Guest Column | September 18, 2019

5 Tips On Navigating Slow Sales Periods

By Nicole Hitner, Exago

Channel Advice

Would that diligence and compassionate customer care could buy smooth sailing for sales teams, but no software company reaches maturity without spending some time becalmed at sea.

Its normality doesn’t make it any less unnerving. Companies might have to hold off on hiring new staff or freeze more costly projects. Morale may start to slip as departments feud over who is to blame for the slowdown, but more experienced executives will know how to keep it from ever getting to that point.

Exago CEO Mike Brody and his Director of Sales, Bill Piacitelli, have over fifty years of management experience between them. Exago is Brody’s third enterprise and in its tenth year; Piacitelli helped steer the sales team for seven of those years. I sat down to learn their strategies for navigating sales slowdowns and came away with five pieces of advice worth their weight in signed contracts.

1. Respond, Don’t React

First things first: when you realize your sales pipeline is delivering deals more slowly than usual, don’t panic. Brody stresses that assessing the situation is key to responding to appropriately.

☆ ☆ ☆

In the column on slow sales periods, for how many years did Bill Piacitelli help steer Exago's sales team?

☆ ☆ ☆

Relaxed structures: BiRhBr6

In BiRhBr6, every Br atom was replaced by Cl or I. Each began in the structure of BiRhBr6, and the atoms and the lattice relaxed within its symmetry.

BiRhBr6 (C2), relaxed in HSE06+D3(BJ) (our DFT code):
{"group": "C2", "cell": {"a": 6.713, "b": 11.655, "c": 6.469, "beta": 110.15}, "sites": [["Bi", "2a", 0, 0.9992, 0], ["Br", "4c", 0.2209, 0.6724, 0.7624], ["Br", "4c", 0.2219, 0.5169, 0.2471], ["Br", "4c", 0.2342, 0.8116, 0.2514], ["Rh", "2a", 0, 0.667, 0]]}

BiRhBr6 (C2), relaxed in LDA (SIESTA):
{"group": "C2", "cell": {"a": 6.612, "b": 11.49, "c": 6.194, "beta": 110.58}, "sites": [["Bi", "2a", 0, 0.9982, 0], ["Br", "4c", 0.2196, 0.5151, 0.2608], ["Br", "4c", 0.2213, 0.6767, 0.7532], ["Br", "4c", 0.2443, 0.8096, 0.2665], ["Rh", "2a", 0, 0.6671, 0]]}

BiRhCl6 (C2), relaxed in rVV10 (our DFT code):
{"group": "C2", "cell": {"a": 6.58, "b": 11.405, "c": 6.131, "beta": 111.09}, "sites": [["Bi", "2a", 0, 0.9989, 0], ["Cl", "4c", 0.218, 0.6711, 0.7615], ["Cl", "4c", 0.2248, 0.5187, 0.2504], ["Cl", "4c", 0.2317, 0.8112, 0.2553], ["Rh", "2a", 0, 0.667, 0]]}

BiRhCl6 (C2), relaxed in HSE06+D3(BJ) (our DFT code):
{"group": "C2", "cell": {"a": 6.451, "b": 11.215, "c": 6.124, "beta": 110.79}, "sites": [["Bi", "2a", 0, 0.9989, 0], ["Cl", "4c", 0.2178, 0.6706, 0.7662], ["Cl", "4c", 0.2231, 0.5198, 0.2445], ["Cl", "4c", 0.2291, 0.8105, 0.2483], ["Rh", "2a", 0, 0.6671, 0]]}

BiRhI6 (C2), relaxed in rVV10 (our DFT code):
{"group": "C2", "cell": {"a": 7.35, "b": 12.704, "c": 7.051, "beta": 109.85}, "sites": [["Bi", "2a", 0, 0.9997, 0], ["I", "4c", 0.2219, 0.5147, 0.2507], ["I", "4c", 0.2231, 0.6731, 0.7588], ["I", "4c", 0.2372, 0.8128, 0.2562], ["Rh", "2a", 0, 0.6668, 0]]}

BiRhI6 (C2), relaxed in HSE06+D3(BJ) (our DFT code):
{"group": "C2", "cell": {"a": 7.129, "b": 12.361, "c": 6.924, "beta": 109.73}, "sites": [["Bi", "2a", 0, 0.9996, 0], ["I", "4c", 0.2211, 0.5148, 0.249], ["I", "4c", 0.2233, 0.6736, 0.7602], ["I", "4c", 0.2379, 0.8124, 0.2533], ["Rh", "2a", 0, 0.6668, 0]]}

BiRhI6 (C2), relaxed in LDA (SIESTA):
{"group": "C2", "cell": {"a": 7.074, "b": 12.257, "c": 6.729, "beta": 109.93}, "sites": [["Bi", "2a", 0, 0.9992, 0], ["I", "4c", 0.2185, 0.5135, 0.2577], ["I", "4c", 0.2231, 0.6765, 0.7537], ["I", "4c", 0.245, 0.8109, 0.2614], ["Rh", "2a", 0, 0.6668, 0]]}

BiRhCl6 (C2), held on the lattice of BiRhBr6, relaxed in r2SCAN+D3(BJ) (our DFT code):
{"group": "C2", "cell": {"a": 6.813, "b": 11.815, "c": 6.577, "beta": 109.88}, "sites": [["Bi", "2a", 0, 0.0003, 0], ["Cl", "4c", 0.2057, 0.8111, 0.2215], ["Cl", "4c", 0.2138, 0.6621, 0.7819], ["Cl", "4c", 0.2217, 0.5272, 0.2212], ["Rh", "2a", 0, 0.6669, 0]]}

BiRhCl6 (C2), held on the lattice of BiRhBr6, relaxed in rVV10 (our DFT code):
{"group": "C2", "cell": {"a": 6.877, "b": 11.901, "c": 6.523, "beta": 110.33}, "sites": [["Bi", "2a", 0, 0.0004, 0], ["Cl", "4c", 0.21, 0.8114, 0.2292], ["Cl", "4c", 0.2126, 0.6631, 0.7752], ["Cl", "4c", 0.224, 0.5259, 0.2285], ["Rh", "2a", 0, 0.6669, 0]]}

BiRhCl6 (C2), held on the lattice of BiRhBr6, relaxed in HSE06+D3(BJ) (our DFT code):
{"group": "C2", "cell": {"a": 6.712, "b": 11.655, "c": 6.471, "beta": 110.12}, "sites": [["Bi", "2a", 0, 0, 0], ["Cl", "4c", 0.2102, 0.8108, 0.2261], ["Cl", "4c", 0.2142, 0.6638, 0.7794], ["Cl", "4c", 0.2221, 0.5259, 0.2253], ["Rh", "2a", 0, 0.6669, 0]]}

☆ ☆ ☆

WORKED SOLUTION:
Seven years.